Hey
AAAAAAAHAHAHAHAHAHAHAHAHAHAHAAA!!!! HAHAHAHAHAHAHAHA!!!! MWAHAHAHAHAHAHAHHAAAAA!!!!! NO MORE STUDYING FOR GAY AP WORLD!!!! I TOOK THE EXAM TODAY!!!! IT'S OVER!!!! AP WORLD CAN LICK MAH BALLZ, BABY!!!!!!!
It wasn't as bad as I thought it would be. The last minute cramming and studying did help a lot.
And now, moving on, I was thinking today...that people don't quite know me very well. Maybe I'm not open enough with people, maybe I just don't get to know that many people very well, or maybe I'm just that kind of mysterious guy. So, for the benefit of EVERYBODY, here is a list of totally true facts about me which I am sure will blow your mind.
1. Some people wear Superman underwear. Superman wears GABRIEL CHOI underwear. GABRIEL CHOI does not wear underwear.
2. One morning, GABRIEL CHOI ordered a Big Mac during breakfast hours...TWICE.
3. GABRIEL CHOI is the reason Osama Bin Ladin is hiding.
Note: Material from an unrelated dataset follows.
["Ta", 0.6047, 0.7722, 0.72], ["O", 0.7758, 0.1232, 0.7935], ["O", 0.1627, 0.6769, 0.7715], ["O", 0.0091, 0.7405, 0.6447], ["O", 0.0914, 0.5504, 0.6227], ["O", 0.7453, 0.8338, 0.7371], ["O", 0.3384, 0.3718, 0.8786], ["O", 0.3609, 0.1277, 0.5043], ["O", 0.9388, 0.9569, 0.4712], ["Ti", 0.3614, 0.189, 0.6571], ["O", 0.8124, 0.6097, 0.6088], ["Ti", 0.5571, 0.5637, 0.5277], ["Ta", 0.448, 0.4693, 0.6258], ["O", 0.5534, 0.6076, 0.8941], ["O", 0.1021, 0.598, 0.9703], ["O", 0.1825, 0.6698, 0.6993], ["Ta", 0.3293, 0.279, 0.9279], ["O", 0.5673, 0.2069, 0.54], ["O", 0.0579, 0.3779, 0.8161], ["Ta", 0.7803, 0.4635, 0.4873], ["O", 0.0519, 0.7017, 0.8645], ["O", 0.5263, 0.7939, 0.6168], ["Ti", 0.1925, 0.6696, 0.6429], ["Ti", 0.5866, 0.465, 0.7269], ["O", 0.13, 0.6376, 0.4596], ["O", 0.8766, 0.4179, 0.6426], ["O", 0.2901, 0.7325, 0.8832], ["Ti", 0.7043, 0.6621, 0.9082], ["Ta", 0.1951, 0.9969, 0.6201], ["O", 0.7225, 0.4897, 0.6987], ["O", 0.5031, 0.6864, 0.4983], ["O", 0.2549, 0.8216, 0.6316], ["O", 0.5478, 0.1855, 0.4541], ["O", 0.5735, 0.9215, 0.6789], ["Ta", 0.4098, 0.6663, 0.9152], ["Ta", 0.703, 0.1372, 0.5611], ["O", 0.7186, 0.823, 0.481], ["Ta", 0.5751, 0.8334, 0.5186], ["O", 0.1367, 0.1684, 0.7498], ["O", 0.6896, 0.0633, 0.6137], ["Ta", 0.9277, 0.9269, 0.9288], ["O", 0.3253, 0.582, 0.6357], ["O", 0.6732, 0.1541, 0.9802], ["Ti", 0.0209, 0.6157, 0.9155], ["Ta", 0.6049, 0.2059, 0.774], ["O", 0.6684, 0.0802, 0.7336], ["Ta", 0.1916, 0.4176, 0.8512], ["O", 0.4485, 0.7764, 0.9541], ["O", 0.7, 0.322, 0.7416], ["O", 0.6519, 0.6344, 0.9716], ["O", 0.7316, 0.2741, 0.8977], ["Ti", 0.7849, 0.2527, 0.9487], ["O", 0.2361, 0.5669, 0.834], ["Ta", 0.6981, 0.7402, 0.6153], ["O", 0.7685, 0.2153, 0.6736], ["O", 0.386, 0.3216, 0.622], ["Ti", 0.1296, 0.0178, 0.7392], ["O", 0.8101, 0.8527, 0.6251], ["O", 0.3564, 0.7452, 0.7899], ["O", 0.5394, 0.8802, 0.8346], ["O", 0.4628, 0.529, 0.5695], ["Ta", 0.331, 0.9656, 0.5157], ["O", 0.7449, 0.7029, 0.8528], ["O", 0.9807, 0.8163, 0.7166], ["O", 0.8264, 0.1108, 0.5248], ["O", 0.6446, 0.712, 0.5573], ["O", 0.9369, 0.4903, 0.4803], ["O", 0.7251, 0.4895, 0.5417], ["O", 0.3547, 0.3322, 0.4586], ["O", 0.9708, 0.0116, 0.7586], ["Ti", 0.7955, 0.9815, 0.4896], ["Ta", 0.2115, 0.749, 0.8308], ["Ti", 0.4683, 0.2484, 0.4942], ["O", 0.0729, 0.8496, 0.8119], ["O", 0.2659, 0.3242, 0.7977], ["O", 0.1408, 0.1318, 0.4542], ["O", 0.4133, 0.7506, 0.6984], ["O", 0.0944, 0.4878, 0.8937], ["O", 0.5278, 0.1643, 0.6678], ["O", 0.7099, 0.0522, 0.4498], ["Ta", 0.4094, 0.9376, 0.7935], ["O", 0.8335, 0.9083, 0.976], ["Ta", 0.8113, 0.9869, 0.7565], ["O", 0.2895, 0.9028, 0.8335], ["Ti", 0.9499, 0.5775, 0.6433], ["O", 0.8063, 0.8922, 0.8073], ["O", 0.6448, 0.2657, 0.8251], ["Ta", 0.7708, 0.1748, 0.8529], ["O", 0.9268, 0.6732, 0.7852], ["O", 0.5859, 0.6225, 0.7454], ["Ta", 0.3166, 0.6717, 0.7398], ["O", 0.5296, 0.4331, 0.492], ["O", 0.1565, 0.2567, 0.8911], ["O", 0.3632, 0.0094, 0.6464], ["O", 0.0982, 0.1364, 0.9756], ["Ta", 0.6899, 0.8657, 0.8552], ["O", 0.6705, 0.9638, 0.5389], ["O", 0.6697, 0.8185, 0.9117], ["O", 0.8789, 0.8721, 0.8781], ["O", 0.2319, 0.9905, 0.5638], ["O", 0.2546, 0.8635, 0.4812], ["Ta", 0.6621, 0.0754, 0.6709], ["O", 0.7702, 0.2802, 0.5819]]}, "structure_after_r2scan": {"lattice_angstrom": [[11.336, 0.0, 0.0], [0.0, 11.336, 0.0], [0.0, 0.0, 32.763]], "sites_fractional": [["Ga", 0.0321, 0.032, 0.4318], ["Ga", 0.2429, 0.2314, 0.4297], ["Ga", 0.035, 0.534, 0.4357], ["Ga", 0.2241, 0.7498, 0.4375], ["Ga", 0.5374, 0.0168, 0.4329], ["Ga", 0.7269, 0.2159, 0.4282], ["Ga", 0.4602, 0.4481, 0.4368], ["Ga", 0.7365, 0.7277, 0.4328], ["As", 0.1257, 0.3784, 0.3921], ["As", 0.3802, 0.1129, 0.3885], ["As", 0.1248, 0.8786, 0.3891], ["As", 0.3739, 0.6234, 0.3983], ["As", 0.6145, 0.3664, 0.3894], ["As", 0.8843, 0.1296, 0.3872], ["As", 0.6257, 0.8654, 0.388], ["As", 0.8835, 0.6266, 0.3906], ["Ga", 0.0037, 0.2575, 0.3458], ["Ga", 0.2511, 0.997, 0.3456], ["Ga", 0.0011, 0.754, 0.346], ["Ga", 0.2523, 0.5026, 0.3489], ["Ga", 0.4944, 0.2446, 0.3449], ["Ga", 0.7548, 0.9988, 0.3466], ["Ga", 0.4945, 0.7426, 0.3475], ["Ga", 0.7485, 0.4985, 0.348], ["As", 0.125, 0.125, 0.3028], ["As", 0.375, 0.375, 0.3028], ["As", 0.125, 0.625, 0.3028], ["As", 0.375, 0.875, 0.3028], ["As", 0.625, 0.125, 0.3028], ["As", 0.875, 0.375,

4. GABRIEL CHOI made Rosa Parks go to the back of the bus.
5. One day, Superman and Goku got into a fight. The winner was GABRIEL CHOI.
6. GABRIEL CHOI CAN believe that it's not butter.
7. GABRIEL CHOI knows the answer to the riddle: "How much wood would a wood chuck chuck if a wood chuck would chuck wood."
8. GABRIEL CHOI is cold as ice!
9. When GABRIEL CHOI says it's a celebration, then it's a celebration, B*TCH!!!
10. GABRIEL CHOI did not steal these from the CHUCK NORRIS web site. CHUCK NORRIS can lick GABRIEL CHOI'S BALLZ, THANK YOU VERY MUCH.
I hope these random facts help you get to know me better. And remember...GABRIEL CHOI can kick CHUCK NORRIS'S butt any day of the week.